WhatsHerBucket@lemmy.world · 2 days ago

Every seasoned IT person, devOps or otherwise has accidentally made a catastrophic mistake. I ask that in interviews :D

partial_accumen@lemmy.world · 2 days ago

Mine was replacing a failed hard drive in array.

Check array health, see one failed member
popped out the hot swappable old drive , popped in the new one
Check array health to make sure the array rebuild is underway
See array now has TWO failed member, and realize I feel the drive in my hand still spinning down

shit.

WhatsHerBucket@lemmy.world · 2 days ago

I accidentally rm’ed /bin on a remote host located in another country, and had to wait for someone to get in and fix it.

manny_stillwagon@mander.xyz · 2 days ago

Not IT but data analyst. Missed a 2% salary increase for our union members when projecting next year’s budget. $12 million mistake that was only caught once it was too late to fix.

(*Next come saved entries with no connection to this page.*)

Simulation summary

tetragonal Cs2ReFBr5 (space group I4mm), neutral cesium monovacancy (V_Cs), 36-atom supercell, elemental reference states
functional: r2SCAN+D3(BJ)-ATM
remark: not the ground state
formation energy: 4.86 eV

orthorhombic V2NbMoTe8 (space group Pmm2), neutral native vanadium interstitial, 24-atom supercell, elemental reference states
functional: r2SCAN+rVV10
remark: doubtful
formation energy: -0.23 eV

Mg2TiIn3S8 (space group R-3m), neutral Ti-on-Mg antisite, 28-atom cell
functional: HSEsol
remark: doubtful
calculated maximum bandgap in the neighbourhood of the Fermi energy: 0.910 eV

tetragonal Rb2NiBr5(100) (space group I4mm), d_slab = 14.9 Å
functional: HISS
electron affinity (EA): 6.20 eV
Simulation summary

Compound  Case  Theory  Remark  log₁₀ of the desorption rate coefficient in s⁻¹ at 200 °C  log₁₀ of the desorption rate coefficient in s⁻¹ at 300 °C  log₁₀ of the desorption rate coefficient in s⁻¹ at 400 °C
BH2OH adsorbed on the Mo(110) surface  -  detailed balance with unit sticking on RPBE//rev-vdW-DF2  the same calculation in rev-vdW-DF2 missed its lab check on binding energies  2.2  4.9  6.7
SiCl3I on tetragonal MoSi2(112) with Si termination  -  detailed balance with unit sticking on rev-vdW-DF2  this method missed its lab check on binding energies  11.8  12.5  13.0
AlH2Cl adsorbed on the Al/Ni-terminated NiAl(110) surface  -  detailed balance with unit sticking on RPBE//rev-vdW-DF2  the same calculation in rev-vdW-DF2 missed its lab check on binding energies  2.6  5.0  6.7
CF4 adsorbed on the Ir(211) surface  -  detailed balance with unit sticking on rev-vdW-DF2  this method missed its lab check on binding energies  13.1  13.3  13.3
CH4 adsorbate on Al-terminated γ-TiAl (110)  -  detailed balance with unit sticking on optB88-vdW//rev-vdW-DF2  the same calculation in rev-vdW-DF2 missed its lab check on binding energies  11.2  11.3  11.3
atomic Br adsorbed on Si-terminated ZrSi2(021) (axes c < a < b)  -  detailed balance with unit sticking on r²SCAN+rVV10//rev-vdW-DF2  the same calculation in rev-vdW-DF2 missed its lab check on binding energies  -23.7  -17.1  -12.5
SiI3OC(CH3)(CHC(CH3)(O)) on the Ni/Si termination of NiSi(111)  -  detailed balance with unit sticking on r²SCAN+rVV10//rev-vdW-DF2  the same calculation in rev-vdW-DF2 missed its lab check on binding energies; a lower, chelated state may have been missed  -8.5  -3.6  -0.1
SiClI3 on the Si-terminated (021) facet of TiSi2 in the C49 structure (axis convention a < c < b)  -  detailed balance with unit sticking on rev-vdW-DF2  this method missed its lab check on binding energies; some starts fell apart, so it may be short-lived  11.6  12.6  13.2
PF3(ads) on PtSi(011) (b < a < c setting) with outermost Si layer  -  detailed balance with unit sticking on r²SCAN+rVV10//rev-vdW-DF2  the same calculation in rev-vdW-DF2 missed its lab check on binding energies  9.9  11.0  11.8
SiClF3* on the Ni-terminated δ-Ni2Si(100) surface (axes b < a < c)  -  detailed balance with unit sticking on rev-vdW-DF2  this method missed its lab check on binding energies  11.4  12.1  12.5
SiH2Cl2 adsorbed on RhSi(011) (MnP type, b < a < c setting) with Si termination  -  detailed balance with unit sticking on rev-vdW-DF2  this method missed its lab check on binding energies; some starts fell apart, so it may be short-lived  11.2  11.9  12.3
C2H2 adsorbed on Rh(211)  -  detailed balance with unit sticking on RPBE//rev-vdW-DF2  the same calculation in rev-vdW-DF2 missed its lab check on binding energies  -6.4  -2.3  0.5
Al(N(CH3)2)2(MeCp) adsorbed on Al/Sc-terminated Al3Sc(111)  -  detailed balance with unit sticking on r²SCAN+rVV10//rev-vdW-DF2  the same calculation in rev-vdW-DF2 missed its lab check on binding energies  -2.2  1.9  4.6
SiH3CH3 adsorbed on the (010) surface of ScSi with mixed Sc/Si termination (lattice parameters c < a < b)  -  detailed balance with unit sticking on rev-vdW-DF2  this method missed its lab check on binding energies  4.4  6.4  7.7
HCl adsorbed on Ru(0001)  -  detailed balance with unit sticking on rev-vdW-DF2  this method missed its lab check on binding energies; some starts fell apart, so it may be short-lived  10.6  11.1  11.4
Ti(N(CH3)2)4 adsorbed on Al-terminated Al3Ti(110)  -  detailed balance with unit sticking on optB88-vdW//rev-vdW-DF2  the same calculation in rev-vdW-DF2 missed its lab check on binding energies  6.6  9.5  11.4
Al(C2H5)2(acac) adsorbed on Al-terminated RuAl(100)  acac: acetylacetonate  detailed balance with unit sticking on r²SCAN+rVV10//rev-vdW-DF2  the same calculation in rev-vdW-DF2 missed its lab check on binding energies  -8.1  -3.0  0.5
Cu(dmap)2 adsorbed on Cu(111)  dmap: 1-dimethylamino-2-propoxide  detailed balance with unit sticking on r²SCAN+rVV10//rev-vdW-DF2  the same calculation in rev-vdW-DF2 missed its lab check on binding energies  -9.7  -4.8  -1.5
CH3NCH2 adsorbed on Co(0001)  -  detailed balance with unit sticking on optB88-vdW//rev-vdW-DF2  the same calculation in rev-vdW-DF2 missed its lab check on binding energies  3.3  5.8  7.5
CH3CHNCH3(ads) on Al-terminated CuAl2(001), θ phase  -  detailed balance with unit sticking on optB88-vdW//rev-vdW-DF2  the same calculation in rev-vdW-DF2 missed its lab check on binding energies  -4.8  -0.8  2.0
H2 adsorbed on Si/Ti-terminated Ti5Si3(0001)  -  detailed balance with unit sticking on rev-vdW-DF2  this method missed its lab check on binding energies; the program warned about an electronic state  10.9  11.4  11.8
AlH3(N(CH3)3) adsorbed on Al/Co-terminated CoAl(110)  -  detailed balance with unit sticking on optB88-vdW//rev-vdW-DF2  the same calculation in rev-vdW-DF2 missed its lab check on binding energies  -17.3  -11.3  -7.2
Si2Cl6(ads) on IrSi(011) (b < a < c setting) with outermost Si layer  -  detailed balance with unit sticking on optB88-vdW//rev-vdW-DF2  the same calculation in rev-vdW-DF2 missed its lab check on binding energies  9.9  11.0  11.8
Al(CH2CHCH2)Cl2 adsorbed on the Al/Rh-terminated RhAl(110) surface  -  detailed balance with unit sticking on optB88-vdW//rev-vdW-DF2  the same calculation in rev-vdW-DF2 missed its lab check on binding energies  -6.7  -2.3  0.9
SiH3CH3 adsorbed on Co/Si-terminated CoSi(100)  -  detailed balance with unit sticking on r²SCAN+rVV10//rev-vdW-DF2  the same calculation in rev-vdW-DF2 missed its lab check on binding energies; the slab's lower magnetic state isn't used  1.2  3.8  5.6
CO2 adsorbate on Ru/Si-terminated RuSi(110) in the CsCl structure  -  detailed balance with unit sticking on rev-vdW-DF2  this method missed its lab check on binding energies  12.4  12.5  12.6
atomic F adsorbed on Mo/N-terminated β-Mo2N(001)  -  detailed balance with unit sticking on optB88-vdW//rev-vdW-DF2  the same calculation in rev-vdW-DF2 missed its lab check on binding energies  -41.8  -32.0  -25.1
MoO2Cl adsorbed on the (110) facet of Mo3Si with Si as the terminating layer  -  detailed balance with unit sticking on optB88-vdW//rev-vdW-DF2  the same calculation in rev-vdW-DF2 missed its lab check on binding energies  -25.7  -18.0  -12.6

piefood@feddit.online · 1 day ago

I deleted all of our DNS records. As it turns out, you can’t make money when you can’t resolve dns records :P

pticrix@lemmy.ca · 2 days ago

I once deleted the whole production kubernetes environment trying to fix an update to prod give awry, at11pm. My saving grace was that our systems are barely used between 10pm-8am, and I managed to teach myself by reading enough docs and stack overflow comments to rebuild it and fix the initial mistake before 5am. Never learned how to correctly use a piece of stack that quickly before or since.

martinb@lemmy.sdf.org · 1 day ago

Nothing focuses the mind more than the panicked realisation that you have just hosed the production systems

LordOfLocksley@lemmy.world · 2 days ago

I pushed a $1 bln test trade through production instead of my test environment… that was a sweaty 30 minutes

Botzo@lemmy.world · 2 days ago

Yep. Ran a config as code migration on prod instead of dev. We introduced new safeguards for running against prod after that. And changed the expectations for primary on call to do dev work with down time. Shifted to improving ops tooling or making pretty charts from all the metrics. Actually ended up reducing toil substantially over the next couple quarters.

10/10 will absolutely still do something dumb again.